Work instructions:
In the material below, find every line containing "OMat" and copy that line.
*** Task material
{"formula": "Ru", "sg": "Fm-3m, cubic", "xc": "PW91", "elastic constant C44 [GPa]": 244.3, "Poisson's ratio (Hill average)": 0.248, "longitudinal speed of sound in a polycrystal [km/s]": 6.775, "transverse speed of sound in a polycrystal [km/s]": 3.924, "elastic Debye temperature [K]": 539.4, "expt.": "Ru (P63/mmc): longitudinal speed of sound = 6530 m/s, or 6.53 km/s, Debye temperature = 600 K (0 K); Ru (hcp, P63/mmc): Poisson's ratio = 0.25, transverse speed of sound = 3740 m/s"}
{"formula": "InGaAlSb3", "sg": "P3m1", "xc": "PET-MAD-S 1.6+D3(BJ) (machine-learned potential)", "elastic constant C44 [GPa]": 20.82, "Poisson's ratio (Hill average)": 0.288, "Vickers hardness (empirical estimate) [GPa]": 3.600, "longitudinal speed of sound in a polycrystal [km/s]": 3.919, "transverse speed of sound in a polycrystal [km/s]": 2.138, "elastic Debye temperature [K]": 226.9}
{"formula": "CdSe", "sg": "P63/mmc, hexagonal", "case": "in the unit cell of CdS", "xc": "DFT-PBEsol", "elastic constant C44 [GPa]": 27.05}
{"formula": "δ-HfN", "xc": "DFT (LDA)", "elastic constant C44 [GPa]": 130.4, "Poisson's ratio (Hill average)": 0.255, "longitudinal speed of sound in a polycrystal [km/s]": 6.174, "transverse speed of sound in a polycrystal [km/s]": 3.540, "elastic Debye temperature [K]": 524.0, "expt.": "C44 = 150 GPa (295 K, neutron scattering), Poisson's ratio = 0.25 (cubic), Debye temperature = 291 K (NaCl type, 298 K, diffraction, X-ray Debye-Waller factors)"}
{"formula": "Au", "sg": "Fm-3m", "xc": "revTPSS", "elastic constant C44 [GPa]": 45.96, "Poisson's ratio (Hill average)": 0.419, "longitudinal speed of sound in a polycrystal [km/s]": 3.372, "transverse speed of sound in a polycrystal [km/s]": 1.258, "elastic Debye temperature [K]": 165.2, "expt.": "C44 = 42 GPa (fcc, 298 K), Poisson's ratio = 0.41 (293 K), longitudinal speed of sound = 3.24 km/s (polycrystal, 295 K), transverse speed of sound = 1200 m/s (293 K, hard drawn), Debye temperature = 178 K (fcc, 298 K, calorimetric)"}
{"formula": "Au3Ag3Sb2", "sg": "P-6m2", "xc": "PET-OMat-S (machine-learned potential)", "elastic constant C44 [GPa]": 17.27}
{"formula": "Mg2PbAsBr3", "sg": "P4/mmm", "xc": "PET-OMat-S (machine-learned potential)", "elastic constant C44 [GPa]": 15.17}
{"formula": "AlIn3AsSb3", "sg": "R3m", "xc": "PET-OMat-S+D3(BJ) (machine-learned potential)", "elastic constant C44 [GPa]": 18.23, "Poisson's ratio (Hill average)": 0.301, "Vickers hardness (empirical estimate) [GPa]": 3.292, "longitudinal speed of sound in a polycrystal [km/s]": 3.801, "transverse speed of sound in a polycrystal [km/s]": 2.027, "elastic Debye temperature [K]": 212.9}
{"formula": "HfSiSe", "sg": "P4/nmm, tetragonal", "xc": "PBE+D3(BJ)", "elastic constant C44 [GPa]": 99.97, "Poisson's ratio (Hill average)": 0.218}
{"formula": "Sn2TiSSe5", "sg": "P3m1, trigonal", "xc": "DFT (LDA)", "elastic constant C44 [GPa]": 11.68, "Poisson's ratio (Hill average)": 0.263}
{"formula": "ZrBaP2O8", "sg": "P-3m1, trigonal", "xc": "PET-OMat-S (machine-learned potential)", "elastic constant C44 [GPa]": 37.29}
{"formula": "PbMg2PBr3", "sg": "P4/mmm, tetragonal", "xc": "PET-OMAD-S (machine-learned potential)", "elastic constant C44 [GPa]": 15.72}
******
Task result:
{"formula": "Au3Ag3Sb2", "sg": "P-6m2", "xc": "PET-OMat-S (machine-learned potential)", "elastic constant C44 [GPa]": 17.27}
{"formula": "Mg2PbAsBr3", "sg": "P4/mmm", "xc": "PET-OMat-S (machine-learned potential)", "elastic constant C44 [GPa]": 15.17}
{"formula": "AlIn3AsSb3", "sg": "R3m", "xc": "PET-OMat-S+D3(BJ) (machine-learned potential)", "elastic constant C44 [GPa]": 18.23, "Poisson's ratio (Hill average)": 0.301, "Vickers hardness (empirical estimate) [GPa]": 3.292, "longitudinal speed of sound in a polycrystal [km/s]": 3.801, "transverse speed of sound in a polycrystal [km/s]": 2.027, "elastic Debye temperature [K]": 212.9}
{"formula": "ZrBaP2O8", "sg": "P-3m1, trigonal", "xc": "PET-OMat-S (machine-learned potential)", "elastic constant C44 [GPa]": 37.29}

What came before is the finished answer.